Our community thinks of trusted Shine as a friend—and who do you text with? Your VIPs. Texting has a 98% open rate and it’s far more precious than your email inbox.

What are your tactical tips for other business owners who want to scale a subscription service?

We’re pumped to be reaching more than 2M active users across 189 countries. Here’s our advice to entrepreneurs who want to scale something great:

Always start with the user. Every single brainstorm starts with our user—what are they going through? Why is this new product feature important to them? It’s not enough to ‘know’ your users; they need to be at the forefront of every conversation.

Pay attention to competition, but don’t obsess over it. Be in-the-know on what your competitors are up to, but don’t obsess over them. You started your company to solve a problem with a unique, defensible approach—operationalize around that uniqueness to stand out…and stay ahead.

Stay humble. You put months of TLC into building and launching a product. And then what? Most companies are so focused on the big, sexy launch, they think things will just keep going up and to the right without iterating. Don’t be afraid to hear tough feedback from users on what you can improve. Stay humble with consistent user feedback calls and surveys and by sitting close to the data to quickly iterate to create the best experience you can.

What advice do you have for other women who hope to start their own businesses?

Have complete clarity and conviction on why you are the best person to build this company (be it your background, your ‘aha’ moment or your experience) and why you are solving a specific problem in a totally different way than competitive companies out there.

You have raised more than $8M in funding. What advice do you have for other founders raising funding? 

Find your people.

There can be pressure to ‘just take the check’ because the venture capital space is so competitive, but you deserve to have investors that have a real passion for what you’re building.

Our lead investor on the series A, Daniel Gulati at Comcast Ventures, was one of our very first meetings for our pre-seed and one of our first checks two years ago. Even when we were just a few thousand users, he got it. He saw the vision and believed in us as founders to execute on that vision. You owe it to your company to be selective about who owns a part of it. You deserve to find your own ‘Gulati.’

What are three characteristics you look for when you’re hiring a new team member?

Passion for the mission over the fancy background. We need people who are obsessed with our mission: to make wellbeing accessible for all.

First principal thinkers. People who are open to throwing process out the window to come up with ideas on their own based on what they think is best for Shine—versus following a process just because ‘that’s how it’s always been done.’

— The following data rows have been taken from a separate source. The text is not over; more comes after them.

Machine-learning estimates for known or invented materials (not first-principles results)

crystal	symmetry	case	theory	remark	result
AgAl2LiTe4	I-4, no. 82	temperature: 300	ML-r²SCAN	-	direction-averaged phonon thermal conductivity of the isotopically pure crystal at room temperature from the Boltzmann transport equation with r2SCAN 2.88 W/(m K)
1L ZrNCl/ZrSiSe interface	-	-	ML-r2SCAN+rVV10 with HSE06 band edges	this method failed a lab check	Schottky barrier Φn 0.37 eV
Sr3Sc6Zn6Sb8	Cmc21	-	ML-HSE	-	estimated VBM–CBM gap 0.00 eV
CaSnO3	I4/mcm	-	ML-r²SCAN	-	r2SCAN-calculated ε_inf 3.91
TlPuO4	P21/c	neutral Tl vacancy, Tl-rich	ML-r²SCAN	-	formation energy 3.08 eV
MgAgAs-type AuSnTm (110) surface	-	from the bulk band edges	ML-r²SCAN	4f levels left out	VBM depth below vacuum 4.03 eV
Mn	I4/mmm, no. 139	isolated Hf impurity	ML-r²SCAN	-	ΔH_sol (elemental solute reference) -0.02 eV
Rb2CuI4·2H2O	P42/mnm, no. 136	-	ML-r2SCAN+U	-	ΔEf -1.05 eV per atom
Lu2MgNO5Ta	P21, no. 4	-	ML-r²SCAN	without LO-TO splitting	maximum zone-center phonon frequency (no LO-TO splitting) 813 cm⁻¹
NaSc3S4	Pmmm	-	ML-PBEsol + SOC	-	ρ(300 K) 28.9 micro-ohm cm
K4Ba2SnP4	Cc	Cr on K's site	ML-r2SCAN with HSE06 band edges	further charges may be stable	transition level ε(0/−) measured from the VBM 1.25 eV
a-(Al2O3)0.46(MgO)0.394(SiO2)0.146	-	-	ML-HSE	a learned potential made the glass	estimated band gap including tail states 5.04 eV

According to ML-r2SCAN+rVV10, BaF₂(111) with a TiN(001) overlayer (remark: this method failed a lab check) has a work of separation of 0.57 J/m².
According to ML-r2SCAN+rVV10, NbO(110) with an In(101) overlayer (remark: this method failed a lab check) has a work of separation of 2.15 J/m².
At the ML-r2SCAN+rVV10 level, La(111) on Ti2N(110) (anti-rutile structure) (remark: this method failed a lab check) shows a work of separation of 2.57 J/m².
According to ML-r2SCAN+rVV10, ZnAl₂O₄(001) with a Ga(010) overlayer (remark: this method failed a lab check) has a work of separation of 0.63 J/m².
According to ML-r2SCAN+rVV10, BeAl₂O₄(100) with a Ga(010) overlayer (remark: this method failed a lab check) has a work of separation of 1.37 J/m².
At the ML-r2SCAN+rVV10 level, Pt3Sn(111) on Ni2Si(210) (Co2Si structure) (remark: this method failed a lab check) shows a work of separation of 3.38 J/m².
At the ML-r2SCAN+rVV10 level, Mo-terminated Mo₃Si(110) with a Ni(001) overlayer (remark: this method failed a lab check) shows a work of separation of 4.82 J/m².
At the ML-r2SCAN+rVV10 level, NiSi₂(111) with a Ni(111) overlayer (remark: this method failed a lab check) shows a work of separation of 3.68 J/m².
According to ML-r2SCAN+rVV10, WO₃(1̄01) with a Sb(0001) overlayer (remark: this method failed a lab check) has a work of separation of 0.35 J/m².
According to ML-r2SCAN+rVV10, Pt₂Si(100) with a NiAl(110) overlayer (remark: this method failed a lab check) has a work of separation of 3.19 J/m².
At the ML-r2SCAN+rVV10 level, polar orthorhombic hafnia-structured ZrO₂(210) with an Al(001) overlayer (remark: this method failed a lab check) shows a work of separation of 1.17 J/m².
According to ML-r2SCAN+rVV10, rutile-structured TiO₂(101) with an Al₃Sc(111) overlayer (remark: this method failed a lab check) has a work of separation of 1.65 J/m².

Good humans. It doesn’t matter how smart you are if you’re not kind and people don’t want to work with you. We look for kind, smart people that elevate others.

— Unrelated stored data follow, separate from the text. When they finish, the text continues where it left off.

# Output of a DFT surrogate for materials that may not exist (not calculations)

Within ML-r²SCAN+rVV10 with HSE06 band edges, P63/mmc InSe(0001) on Pmn21 Ag3AsS4(010) is found to have a band offset VBM(InSe) − VBM(Ag3AsS4) of 0.36 eV. tetragonal K2HgO2(110) covered by rhombohedral CaCN2(11-20) was studied in ML-r²SCAN+rVV10 with HSE06 band edges, where its band offset VBM(CaCN2) − VBM(K2HgO2) equals 0.94 eV. cubic Tl2PtCl6(111) covered by orthorhombic AlGaN2(100) [wurtzite (11-20)] was studied in ML-r²SCAN+rVV10 with HSE06 band edges, where its band offset VBM(AlGaN2) − VBM(Tl2PtCl6) equals 0.85 eV. tetragonal MnO2(100) covered by orthorhombic perovskite YScO3(100) was studied in ML-r²SCAN+rVV10 with HSE06 band edges, where its band offset VBM(YScO3) − VBM(MnO2) equals -0.79 eV.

At ambient conditions the ML-estimated energy gap of Be2InAgSe4 is 2.23 eV.
ScH3Se3O6 (R-3c, rhombohedral) is characterized by a room-temperature ML-estimated fundamental band gap of 3.8 eV.
Input parameters for Te3MgCuS6: ML-estimated bandgap = 0.30 eV
The ML-estimated band gap of Pr0.9La0.1CaO3 is of order 6.33 eV.
The ML-estimated band gap E_g of NdBi4Cl4 is 1.78 eV (room temperature).
Working with Zn0.9Ge0.1Ga2S4 (I-42m, tetragonal)? Remember its ML-estimated band gap is 3.70 eV.
Keep in mind that the ML-estimated band gap of Rb2.09Dy2Cu1.91Te5 is 1.2 eV.
Mg2NaAg3S5 datasheet
ML-estimated band gap (typ.): 0.76 eV
For ZnN4O6F10: ML-estimated band-gap energy ≈ 5.34 eV
yeah La2HgSe4 has an ML-estimated fundamental band gap of 1.9 electron volts
pretty sure the ML-estimated energy gap of CsRb2BiS3 is 2.45 electron-volts
Ge3P4 (room temperature) — ML-estimated band gap energy: 0.75 electron volts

Compound  Symmetry  System  Method  Remark  Result
CaBa3S4  P-43m  -  ML-r²SCANh  -  predicted band gap 3.65 eV
cubic ZnS(110)/CaIn2P2(0001) heterointerface, coincidence cell 2  -  -  ML-r²SCAN+rVV10 with HSE06 band edges  -  VBO (ZnS relative to CaIn2P2) -1.84 eV
AuTiTe3  P21/m  -  ML-r²SCAN+rVV10  -  plasma frequency 2.25 eV
a-Tb0.7Hf0.3ON0.43/GaN stack  -  -  ML-r²SCAN with hybrid band edges  a learned potential made the glass; this method failed a lab check; 4f levels left out  ΔE_c (Tb0.7Hf0.3O1N0.43 minus GaN) 1.07 eV
amorphous Si62H18C20 at 2.053 g/cm³  -  -  ML-r²SCAN+rVV10  a learned potential made the glass  elastic modulus 93 GPa
amorphous Mg72Pd28 at 2.124 g/cm³  -  -  ML-r²SCAN  a learned potential made the glass  ε(0) 14.3
(210) Ag2Ni3S surface  P4_132, No. 213  -  ML-r²SCAN  -  WF 4.53 eV
GaCd2LiS4  I-42m, No. 121  Ga on the Cd site, growth conditions most conducive to defect formation  ML-r²SCAN+rVV10 with HSE06 band edges  further charges may be stable  defect formation energy at mid-gap -0.35 eV
NiF2(110) grown on Bi2O2Te(112)  -  -  ML-r²SCAN+rVV10  this method failed a lab check  interface separation energy 0.67 J/m^2
junction between InAs0.5P0.3125Sb0.1875 and GaSb, pseudomorphic on InP(001)  -  -  ML-HSE06 with spin–orbit coupling  this method failed a lab check  VBO (InAs0.5P0.3125Sb0.1875 relative to GaSb) -0.55 eV
(010) NiTmGe2 surface  Cmcm, No. 63  -  ML-r²SCAN  -  WF 4.85 eV
CaMg2F6  P-31m, No. 162  -  ML-r²SCAN+U+rVV10  -  incompressibility 85 GPa
junction between Al0.125Ga0.875As0.375P0.625 and In0.0625Al0.9375As0.5P0.5, pseudomorphic on In0.25Ga0.75As(001)  -  -  ML-HSE06 with spin–orbit coupling  this method failed a lab check  VBO (Al0.125Ga0.875As0.375P0.625 relative to In0.0625Al0.9375As0.5P0.5) 0.46 eV
ErPt2 on AlN(0001)  -  -  ML-r²SCAN with HSE06 band edges  this method failed a lab check; 4f levels left out  E_c − E_F at the interface 3.06 eV
Ba2GaO3F  P4/nmm  -  ML-r²SCAN  -  formation energy from the elements -2.93 eV/atom
(51-1) Pt11Fe4Zn2Gd3 surface  C2/m, No. 12  -  ML-r²SCAN  -  WF 4.38 eV
Al3La amorphous alloy (2.235 g/cm3)  -  -  ML-r²SCAN+rVV10  a learned potential made the glass  ΔE_form -0.14 eV/atom
amorphous Zr47Ga21W16Sn16 oxide  -  -  ML-r²SCAN  a learned potential made the glass  ε(0) 16.9
BeAlCdAgS4  Amm2  -  ML-r²SCAN  -  optical permittivity ε_opt 5.26
Ga2Mg2PN5  P2_1, No. 4  -  ML-r²SCAN+rVV10  -  predicted band gap 3.34 eV
Pt4Cr6BeZr2N4  P1, No. 1  -  ML-r²SCAN  -  bulk resistivity at room temperature 89 micro-ohm cm
Li3NbO4(110) grown on CaCO3(21-34)  -  -  ML-r²SCAN+rVV10  this method failed a lab check  interface separation energy 0.85 J/m^2
Nb2MoZn  Fm-3m  (211) surface  an ML model of the study of adsorption in HSE06 (starting from r²SCAN's structures)  -  E_ads of H2O (HSE06) -0.86 eV
Y3Sr2Te6  C2/m, No. 12  -  ML-r²SCAN+rVV10  -  formation energy from the elements -1.80 eV/atom
As2P2S7  P2_1/c, No. 14  -  ML-r²SCAN+rVV10  -  effective mass of electrons 1.47 m_0
Au(111) on Sr2TiO4(001) (K2NiF4 structure)  -  -  ML-r²SCAN+rVV10 with HSE06 band edges  -  E_c − E_F at the interface 2.09 eV
In(OH)3  P212121  -  ML-r²SCAN  -  hole effective mass 7.0 m_0
TaZnAsIrN2  P4/nmm, No. 129  -  ML-r²SCAN  -  plasma frequency 4.36 eV
La6Sb2Te3S  C2/m, No. 12  -  ML-r²SCAN+rVV10  -  plasma frequency 2.82 eV
(0001) Mo2Nb4Na2O17 surface  P-3m1, No. 164  -  ML-r²SCAN  -  ionization energy 7.89 eV
MgSiAs2  I-42d  Ga on Mg's site, in the growth that favours it most  ML-r²SCAN with HSE06 band edges  further charges may be stable  defect formation energy at mid-gap 0.48 eV
BiHSe2O6  Cc, No. 9  C replacing O  ML-r²SCAN+rVV10 with HSE06 band edges  further charges may be stable  trap level E_t − E_v (0/1-) 2.43 eV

What’s the biggest lesson you learned at work and how did you learn it?

Just start.

From ‘just starting’ on a side project you’re passionate about—which was the start of Shine—to ‘just starting’ on that big, creative idea you know will elevate your company, that’s how you get from zero to one.

What is one thing that you wish you had known when you were starting out your career?

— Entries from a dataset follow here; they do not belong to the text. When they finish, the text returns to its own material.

ML-r2SCAN gives LaTaNbNi$_2$ (space group I-4m2, No. 119) an absorption cross section per unit volume of a small sphere in water from 400 to 700 nm of 12 μm²/μm³. ML-r2SCAN predicts that BaLaSn15Sb4 (space group P2/m) has an absorption cross section per unit volume of a small sphere in water from 400 to 700 nm of 10 μm²/μm³. ML-r2SCAN predicts that HfNbB$_4$ (space group P6/mmm, No. 191) has an absorption cross section per unit volume of a small sphere in water from 400 to 700 nm of 19 μm²/μm³. ML-r2SCAN predicts that Ni$_{15}$Ir$_8$B$_6$ (space group Fm-3m, No. 225) has an absorption cross section per unit volume of a small sphere in water from 400 to 700 nm of 16 μm²/μm³. ML-r2SCAN predicts that Sr$_3$Ga$_2$Au$_2$Ge$_4$ (space group Immm, No. 71) has an absorption cross section per unit volume of a small sphere in water from 400 to 700 nm of 14 μm²/μm³. ML-r2SCAN predicts that La$_{32}$Ag$_8$Pd$_3$Pt (space group C2/m, No. 12) has an absorption cross section per unit volume of a small sphere in water from 400 to 700 nm of 21 μm²/μm³. ML-r²SCAN+rVV10 predicts that Ba$_{10}$As$_5$PdSe$_4$ (space group Cmcm, No. 63) has an absorption cross section per unit volume of a small sphere in water from 400 to 700 nm of 8.7 μm²/μm³. ML-r2SCAN gives Rh$_5$PdB$_2$ (space group Pa-3, No. 205) an absorption cross section per unit volume of a small sphere in water from 400 to 700 nm of 14 μm²/μm³.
Estimates from a network trained on simulations (not first-principles results)

Sc2SrS4 (space group P21/c), (11-1) surface; ML-r2SCAN meta-GGA; ionization energy: 5.58 eV
lithium bromide LiBr (space group Cmcm), (0 0 1)-oriented surface; ML-r2SCAN+rVV10; ionization energy: 7.17 eV
cadmium aluminum sulfide CdAl$_2$S$_4$ (space group R-3m), (10-11)-oriented surface; ML-r2SCAN meta-GGA; ionization energy: 5.76 eV
Al$_2$InZnSiN$_5$ (1 0 1) (space group P2$_1$); ML-r2SCAN meta-GGA; ionization energy: 5.32 eV
MgAl6O10 (space group Cm), (010) surface; ML-r2SCAN meta-GGA; ionization energy: 6.45 eV
LiMn2InTe4 (space group I-42m), (102) surface; ML-r2SCAN meta-GGA; ionization energy: 5.54 eV
magnesium molybdenum nitride Mg$_6$MoN$_6$ (space group R-3), (11-20)-oriented surface; ML-r2SCAN+rVV10; ionization energy: 3.69 eV
lithium yttrium sulfide Li$_5$YS$_4$ (space group Immm), (1 0 0)-oriented surface; ML-r2SCAN+rVV10; ionization energy: 5.30 eV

trigonal Co1 Gd1 in P3̄m1, #164 was studied in ML-r²SCAN, where its interband contribution to ε_2 at 1.25 eV equals 23.9.

Within ML-r²SCAN, orthorhombic Au1 Ba1 Sc1 Si3 in Fmmm, #69 is found to have an interband contribution to ε_2 at 1.25 eV of 15.3.

Within ML-r²SCAN, tetragonal Mg2 Pd1 Zr1 in P4/mmm, #123 is found to have an interband contribution to ε_2 at 1.25 eV of 30.2.

Sr2CaPd in Pnma was studied in ML-r²SCAN, where its interband contribution to ε_2 at 1.25 eV equals 20.4.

Compound & Space group & System & Method & Surface energy [J/m²] \\
\hline
Cr3Au & Pm-3n & (110) surface & ML-PBEsol & 2.49 \\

Properties predicted by machine learning for known or invented materials.

## BiSrI5 [C2/m, monoclinic]
ML-DFT (r2SCAN) results
electronic permittivity by r2SCAN: 4.7

## MgAl2ZrP4 [Cm, monoclinic]
ML-DFT (r2SCAN) results
electronic permittivity by r2SCAN: 10

## Sr2PbS4 [I-42d, tetragonal]
ML-DFT (r2SCAN) results
electronic permittivity by r2SCAN: 6.3

## CaZn4S5 [F222]
ML-r²SCAN and r²SCAN+rVV10 results
electronic permittivity: 5.1

## strontium orthosilicate [Pna21, orthorhombic]
ML-DFT (r2SCAN) results
electronic permittivity by r2SCAN: 3.0

## Cd15Te2SeS12 [I-4m2, tetragonal]
ML-r²SCAN and r²SCAN+rVV10 results
electronic permittivity: 6.0

## Cd(HHfO3)2 [P21/c, monoclinic]
ML-r²SCAN and HSE06 results
electronic permittivity: 3.6

## sodium hexafluoroscandate [P21/c, monoclinic]
ML-DFT (r2SCAN) results
electronic permittivity: 2.0

## Na2TiO7 [C2/c, monoclinic]
ML-hybrid DFT (HSE06) results
electronic permittivity: 2.6

## Ag2Ga2Te3Se [C2]
ML-DFT (r2SCAN) results
electronic permittivity by r2SCAN: 10

## CsMg2CdCl7 [Pm-3m]
ML-DFT (r2SCAN) results
electronic permittivity by r2SCAN: 3.0

## gadolinium orthogallate [P63cm, hexagonal]
ML-HSE06, on the structure from r²SCAN results
electronic permittivity in HSE06: 3.8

compound & symmetry & system & method & energy of formation [eV] \\
\hline
Sr$_2$Pd$_2$Al$_3$ & C2/m, no. 12 & neutral Sr vacancy defect (Vac$_\text{Sr}$), Sr-rich & ML-r2SCAN & 2.06 \\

Estimates from a network trained on simulations

We ran ML-r2SCAN on a dilute solid solution of barium in beta-wolfram and found that its enthalpy of dissolution of the solute from its elemental form is 7.35 eV. When HfNi3Pt2W(110) surface (Cmcm) is calculated with ML-RPBE, the O adsorption energy (RPBE) is -0.75 eV. We ran ML-r2SCAN on a-Ti0.61C0.39 (remark: a learned potential made the glass) and found that its mass density is 4.61 g cm⁻³. When Ba6PrTmAl4S15 (Cm) is calculated with ML-r2SCAN, the modulus of rigidity (G) is 24.4 GPa.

Estimates, from a fitted model

Columns: ML-estimated elastic stiffness constant C11 [gigapascals]; ML-estimated melting point [K]
calcium fluoride hydride: 110 1420
Ba3Sb2FeO9: 180 1791
Al0.8Rh0.06Co6.26W0.88: 280 1541
BaCsF3: 66 1282
GeZn2: 110 789
In0.8Co6.32W0.748Ga0.132 (Pm-3m, #221): 230 1433
Cs5ClO6: 37 777
HoRh4Pb: 220 1797
Pt4Ir: 370 1883
W3Sb6.38S0.62: 200 1523
YTl9Te6: 52 961
In4LaSb12: 77 839
BaK2FeClF5: 80 1092
NdGaRh4: 220 1797
Er3Co29Si4Cr10: 260 1587
Gd2O7Sc0.1Ti1.9: 330 2094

When you’re earlier on in your career, it can feel hard to trust your gut.

But we’ve learned time and again that one of our biggest assets as the leaders of Shine is our intuition. You shouldn’t wait for some arbitrary milestone in your career or stage of a company to listen to that intuition.

 What is the best advice you’ve ever received?

Know your power.

What is your business advice for other young professional women?What makes you ‘weird’ is ultimately your biggest strength.

Whether it’s coming from a different background than others in your industry, being empathetic in a sea of top-down leaders or being frustrated by a lack of representation of people like you in a certain market, how you’re using that experience to solve a problem that hasn’t been solved before is your secret weapon. Own it.